Existing approaches of sentiment prediction and optimization widely includes SVM and Naïve Bayes classifiers. Hierarchical machine learning approaches yields moderate performance in classification tasks whereas SVM and Multinomial Naïve Bayes are proved better in terms of accuracy and optimization. Sentiment analysis using neural network architectures has appeared in very few works. The sentiment prediction methods using recursive neural networks and deep convolution neural networks are bit complex in capturing compositionality of words. Extracting character level features and embeddings of complex words is found hard in many neural network architectures whereas extracting sentence level or word level features such as morphological tags and stems are more effectively achieved in convolutional neural networks. A very few researchers have used J48, BFTree and OneR for the task of sentiment prediction. These three classifiers are utilized for other classification tasks like emotion recognition from text and twitter’s text categorizations.

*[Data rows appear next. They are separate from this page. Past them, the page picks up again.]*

formula & symmetry & system & functional & remark & result \\
\hline
C$_2$SiTi & P3m1 & B$_{Si}$ center, 1/9 substitution & LDA & doubtful & total spin magnetic moment of the cell 0.000 μ_B; highest spin magnetic moment among all atomic sites 0.000 μ_B \\
N$_5$Nb$_2$Zr$_3$(100) & C2/m & slab thickness = 9.2 Å & r2SCAN+D3(BJ)-ATM+SOC & - & workfunction 4.38 eV \\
{"formula": "calcium tin nitride (CaSnN₂)", "sg": "R3̄m, No. 166", "case": "Ca(Sn)× defect, 28-atom supercell", "xc": "r²SCAN+D3(BJ)", "total spin moment per cell [Bohr magnetons]": 1.931, "largest single-site spin moment (m_max) [Bohr magnetons]": 0.166}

Calculated properties

Compound & Symmetry & System & experimental value & Method & Remark & ΔHf [eV per atom] \\
\hline
WSn3S4Se4 & - & two-dimensional structure & - & PET-OMAD-S (machine-learned potential) & - & -0.2 \\
Ga2EuSe4 & Cccm, orthorhombic & - & - & PBE+U & - & -1.3 \\
Ga4Te & P-42_1c, tetragonal & - & - & PET-OMat-S (machine-learned potential) & doubtful: it relaxed to a cell whose proportions differ from the given one's by over 8% & 0.0 \\
PbZn4S5 & R3m & - & - & AM05 & doubtful: it includes the strain energy of another functional's geometry & -0.6 \\
Zr2HfCN2 & I4mm, tetragonal & - & - & DFT (LDA) & doubtful: it includes the strain energy of another functional's geometry & -1.8 \\
ordered Sn0.5Si0.5O2 & P2_1, monoclinic & - & - & LAK & doubtful: it includes the strain energy of another functional's geometry & -2.3 \\
SnHgSe2 & P-6m2 & - & - & DFT-r2SCAN & doubtful: it includes the strain energy of another functional's geometry & -0.1 \\
RuCo2IrSi4 & Pm, monoclinic & - & - & DFT (LDA) & doubtful: it includes the strain energy of another functional's geometry & -0.7 \\
SnK4Te4 & P-43m, cubic & - & - & DFT-PBE & - & -0.8 \\
TaAs2 & I4/mmm, tetragonal & - & - & DFT (LDA) & doubtful: it includes the strain energy of another functional's geometry & -0.3 \\
MgO2 & I4_1/amd, tetragonal & - & MgO2 (Pa-3): formation enthalpy = -148.9 kcal/mol (298 K) & RPBE & - & -0.7 \\
BiPt2SrP & I4mm, tetragonal & - & - & MS2 & doubtful: it includes the strain energy of another functional's geometry & -0.5 \\
FeBrCl & P4/nmm & - & - & SevenNet-l3i5 (machine-learned potential) & - & -0.1 \\
Au3Ag2Cu2Sn2 & P3m1 & - & - & DFT-PBE & doubtful: it includes the strain energy of another functional's geometry & 0.1 \\
ReTiS3Te & P3m1, trigonal & - & - & PET-OMat-S (machine-learned potential) & doubtful: it includes the strain energy of another functional's geometry & -0.5 \\
SnSiO3 & Cm, monoclinic & - & - & SevenNet-l3i5 (machine-learned potential) & - & -1.9 \\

Calculated properties

| Formula | Space group | expt. | Method | Result |
|---|---|---|---|---|
| ScRuPtGa | F-43m | - | DFT (r2SCAN) | states at the Fermi level 0.10 per eV per atom |
| Ti₂PtCu₂AuZn₂ | P4̄m2 | - | DFT (r2SCAN) | electrons per atom (filled shells, Au 5d) 9.6; band centre from the Fermi level (filled shells, Au 5d) -5.59 eV; electrons per atom (filled shells, Zn 3d) 10; band centre from the Fermi level (filled shells, Zn 3d) -7.46 eV |
| barium fluorogermanate (BaGeF₆) | R3̄m | volume 13.63 Å³/atom (diffraction) | DFT (r2SCAN) | volume 14.2 Å³/atom |
| rubidium hexaiodotellurate(IV) (Rb₂TeI₆) | Fm3̄m | - | r2SCAN+rVV10 | mean electron effective mass 0.27 m_e |
| SiPBr | Pmn21 | - | hybrid DFT (HSE06) | calculated band gap 2.86 eV |
| CH7N5O3 | P-1 | - | r2SCAN+rVV10 | nearest neighbours (H–N) 1.01 Å; nearest neighbours (O–N) 1.25 Å; nearest neighbours (C–N) 1.32 Å |
| Zr₄AlC₃ | P6₃/mmc | - | DFT (r2SCAN) | electrons per atom (filled shells, Zr 4d) 2.8; electrons per atom (filled shells, Al 3p) 2.2; band centre from the Fermi level (filled shells, Al 3p) -1.85 eV; electrons per atom (filled shells, C 2p) 3.3; band centre from the Fermi level (filled shells, C 2p) -2.90 eV |
| sodium phosphate dibasic (Na₂HPO₄) | P2₁/c | - | DFT (r2SCAN) | mean Bader basin volume (Na) 8.5 Å³; mean Bader basin volume (H) 1.3 Å³; mean Bader basin volume (P) 2.9 Å³; mean Bader basin volume (O) 17.3 Å³ |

First-principles data

half-Heusler CoMnTe; DFT-PBEsol (remark: without LO-TO splitting); highest Γ-point phonon frequency: 252 cm⁻¹
SnPb5Si2 (space group P3m1), at 6 GPa; DFT-r2SCAN; DOS near EF (about ±0.2 eV): 0.156 states/eV per atom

Task: estimate the HSEsol+SOC result for the (010) surface of monoclinic Ga4AlP3Sb2 in Cm (8.1 Å thick layer).
Answer: electron affinity 3.95 eV

Q: What does MS1 give for the (010) surface of monoclinic SnTiO3 in P21/m (5.6 Å thick layer)?
A: The electron affinity is 2.68 eV.

Q: What does HISS give for the (110) surface of monoclinic Ca2Ge3O8 in C2/m (5.1 Å thick layer)?
A: The electron affinity is 2.96 eV.

Task: estimate the HSE result for the (010) surface of TlF3 in Pnma (10.6 Å film).
Answer: electron affinity 7.59 eV

Q: What does r²SCAN give for the (100) surface of anatase-type TaNO (7.8 Å thick layer)?
A: The electron affinity is 4.26 eV.

Task: estimate the GGA-PBEsol result for the (100) surface of monoclinic ordered SrS0.8Se0.2 in C2/m (6.1 Å thick layer).
Answer: electron affinity 2.91 eV

Q: What does HSE give for the (010) surface of NaGaO2 in Pna21 (10.8 Å film)?
A: The electron affinity is 2.74 eV.

Q: What does WC give for the (001) surface of monoclinic WTiO4 in P21 (5.1 Å thick layer)?
A: The electron affinity is 5.57 eV.

Task: estimate the EV93 result for the (100) surface of tetragonal Tl2ZnF4 in I4/mmm (8.2 Å thick layer).
Answer: electron affinity 1.74 eV

Task: estimate the LAK result for the (11-20) surface of trigonal KBiS2 in P-3m1 (8.1 Å thick layer).
Answer: electron affinity 2.28 eV

Task: estimate the r²SCAN result for the (100) surface of tetragonal ordered Sc0.75In0.25N in I4/mmm (4.5 Å thick layer).
Answer: electron affinity 2.39 eV

Task: estimate the MS0 result for the (11-20) surface of rhombohedral Li2TlAsI6 in R-3 (10.8 Å thick layer).
Answer: electron affinity 4.18 eV

Task: estimate the GGA-PBEsol result for the (010) surface of monoclinic Sr4O3F2 in C2/m (5.4 Å thick layer).
Answer: electron affinity 1.68 eV

Q: What does rVV10 give for a freestanding sheet of trigonal Mg2SeI2 in P-3m1 (2 monolayers)?
A: The electron affinity is 3.83 eV.

Task: estimate the r²SCAN result for the (001) surface of orthorhombic TlCO2H in Pnna (8.7 Å thick layer).
Answer: electron affinity 3.11 eV

Q: What does r²SCAN give for the (010) surface of monoclinic ordered CaS0.8Se0.2 in C2/m (6.0 Å thick layer)?
A: The electron affinity is 2.38 eV.

Task: estimate the r²SCAN result for the (100) surface of YbCeSe3 in Cmcm (4.0 Å film) (remark: 4f levels left out).
Answer: electron affinity 5.32 eV

Q: What does WC give for the (11-20) surface of SrTiSb2 in R-3m (8.2 Å film)?
A: The electron affinity is 3.40 eV.

Task: estimate the r²SCAN result for the (100) surface of monoclinic MgTl2Cl4 in C2/m (11.6 Å thick layer).
Answer: electron affinity 2.89 eV

Task: estimate the r²SCAN result for the (11-20) surface of trigonal SrRuFeO6 in P312 (7.6 Å thick layer).
Answer: electron affinity 5.77 eV

Q: What does vdW-DF2 give for the (100) surface of monoclinic K2CdSbH in P21/m (21.2 Å thick layer)?
A: The electron affinity is 2.04 eV.

Task: estimate the HLE16 result for the (11-20) surface of rhombohedral Li3CuCl4 in R3m (7.6 Å thick layer).
Answer: electron affinity 2.42 eV

Task: estimate the GGA-PBEsol result for the (10-10) surface of trigonal Pb4Cd2Se5Te in P-3m1 (11.0 Å thick layer).
Answer: electron affinity 4.43 eV

Task: estimate the GGA-PBEsol result for a freestanding sheet of SnO2.
Answer: electron affinity 5.57 eV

The summary of benchmarks related to machine learning techniques in terms of accuracy of classification is listed in the Table 2. SVM and Naive Bayes are proving better in terms of benchmarks than other machine learning techniques (Table 3).

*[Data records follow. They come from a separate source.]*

Simulation summary

Compound; Symmetry; Functional; Result
tetragonal Ga₃MnNi₄(100) surface; P4/mmm; r²SCAN; surface formation energy 1.42 J/m^2
Ca2Ga2O2Se3; P-3m1; HSE; calculated smallest direct gap 0.66 eV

At the transition-state theory on rev-vdW-DF2//r²SCAN+rVV10 level, the etch step Br2(g) → Br (held as an anion, near the surface but with no covalent bond to it) + Br (on its neighbour Si and the site's own Si), with the surface's Si-Si (the named bond) parted (the first reaction of Br2 near the Si-Si back bond of (*Si)2SiBr2; once the site has reacted with 1 Br2) on Si(100)-(2×1), with one Br on each dimer atom (1.18 nm² cell) (remark: r2SCAN+rVV10 missed its lab check on barriers; another bond may react more easily; includes the strain of a crowded layer; one ligand starts as a bridge to another atom) shows a log10 of the rate of passing over the activation barrier in s⁻¹ per available site, gas reactant at 1 Torr, 25 °C of -19.8, a log10 of the rate of passing over the activation barrier in s⁻¹ per available site, gas reactant at 1 Torr, 250 °C of -10.5, a log10 of the rate of passing over the activation barrier in s⁻¹ per available site, gas reactant at 1 Torr, 600 °C of -5.3, a log10 of the rate constant (s⁻¹) from the adsorbed state at 25 °C of -14.3, a log10 of the rate constant (s⁻¹) from the adsorbed state at 250 °C of -3.0 and a log10 of the rate constant (s⁻¹) from the adsorbed state at 600 °C of 3.0.

According to transition-state theory on ωB97M-V//r²SCAN+rVV10, the reaction Hf-O-H* + SiCl4 → Hf-O-SiCl3* + HCl (next cycle's ligand exchange; following O-H* + HfCl4 → O-HfCl3* + HCl and then O-HfCl3* + H2O → O-HfCl2(OH)* + HCl and then O-HfCl2(OH)* + H2O → O-HfCl(OH)2* + HCl and then O-HfCl(OH)2* + H2O → O-Hf(OH)3* + HCl; the grafted Hf is bonded to one O and one OH of the surface) on OH-terminated α-cristobalite SiO2(101), 4.9 single SiOH/nm² (1.63 nm² cell) (remark: r2SCAN+rVV10 missed its lab check on barriers) has a log10 of the gas-surface reaction rate in s⁻¹ per free site at a reactant gas pressure of 1 Torr and 100 °C of 3.0, a log10 of the gas-surface reaction rate in s⁻¹ per free site at a reactant gas pressure of 1 Torr and 200 °C of 2.5, a log10 of the gas-surface reaction rate in s⁻¹ per free site at a reactant gas pressure of 1 Torr and 300 °C of 2.2, a log10 of the gas-surface reaction rate in s⁻¹ per free site at a reactant gas pressure of 1 Torr and 400 °C of 2.1, a log₁₀ of the first-order rate constant for crossing the barrier from an intermediate, in s⁻¹, at 100 °C of -2.2 and a log₁₀ of the first-order rate constant for crossing the barrier from an intermediate, in s⁻¹, at 200 °C of 0.9.

At the transition-state theory on r²SCAN+rVV10 level, the reaction GaCH3(g) + H* → GaH(CH3)* (insertion in a surface bond) at a surface Ge atom next to Si on Si(001)-2×1 with H termination (2.36 nm² cell) (remark: not checked against measurements) shows a log10 of the pseudo-first-order rate constant (s⁻¹) for reaction of a free site with the gas at 1 Torr and 400 °C of 1.7, a log10 of the pseudo-first-order rate constant (s⁻¹) for reaction of a free site with the gas at 1 Torr and 600 °C of 2.1, a log10 of the pseudo-first-order rate constant (s⁻¹) for reaction of a free site with the gas at 1 Torr and 800 °C of 2.3, a log10 of the pseudo-first-order rate constant (s⁻¹) for reaction of a free site with the gas at 1 Torr and 1000 °C of 2.5, a log10 of the rate constant (s⁻¹) for reaction from the adsorbed state at 400 °C of 6.7 and a log10 of the rate constant (s⁻¹) for reaction from the adsorbed state at 600 °C of 7.9.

Table 3 Benchmarks of classifier’s accuracies

Datasets taken

Three Datasets are manually annotated from http://www.amazon.in. First dataset consists of product reviews of Woodland’s wallet are taken from 12th October 2016 to 25th October 2016 for training set containing 88 reviews and from 25th October 2016 to 30th October 2016 for testing set containing 12 randomly chosen product reviews with their sentiments prediction using four machine learning algorithms. Second dataset consists of 7465 Digital Camera reviews of Sony are taken from 01st October 2016 to 25th October 2016 for training set and 1000 reviews are from 25th October 2016 to 30th October 2016 for test dataset. Third dataset consists of movie reviews taken from http://www.imdb.com. It contains 2421 reviews for training set and 500 reviews for test set.

Results and discussions

The experiment is carried out by using freeware WEKA software tool for classification of sentiments in the text. Standard implementations of Naïve Bayes, J48, BFTree and OneR algorithms are exploited from WEKA version 3.8. The classification accuracy of first dataset shows 100% classification accuracy with Naïve Bayes in some of the epochs because of small size of dataset. The average of 29 epochs for all four classifiers on second and third datasets is presented in Table 4 below. Naïve Bayes shows faster learning among four classifiers whereas J48 found to be slower. OneR classifier is leading from other three classifiers in percentage of correctly classified instances. The accuracy of J48 algorithm is promising in true positive and false positive rates.

Table 4 Performance evaluation of four classifiers

Results of classification accuracies for the test subsets with 42 and 15 attributes are recorded. The average accuracies of 29 runs on three datasets is presented in Table 5 below. All four classifiers improved in accuracies with the increase of features from 15 to 42. This shows the direct proportionality of multiple features with learning capability for machine learning algorithms.

Table 5 Test accuracies of classification algorithms for three datasets

Conclusion

This paper exploits four machine learning classifiers for sentiment analysis using three manually annotated datasets. The mean of 29 epochs of experimentation recorded in Table 4 shows that OneR is more precise in terms of percentage of correctly classified instances. On the other hand, Naïve Bayes exhibits faster learning rate and J48 reveals adequacy in the true positive and false positive rates. Table 5 reveals the truth that J48 and OneR are better for smaller dataset of woodland’s wallet reviews. The preprocessing of proposed methodology is limited to extract foreign words, emoticons and elongated words with their appropriate sentiments. The future work in the task of sentiment analysis has scope to improve preprocessing with word embeddings using deep neural networks and can also extend this study through convolution neural networks.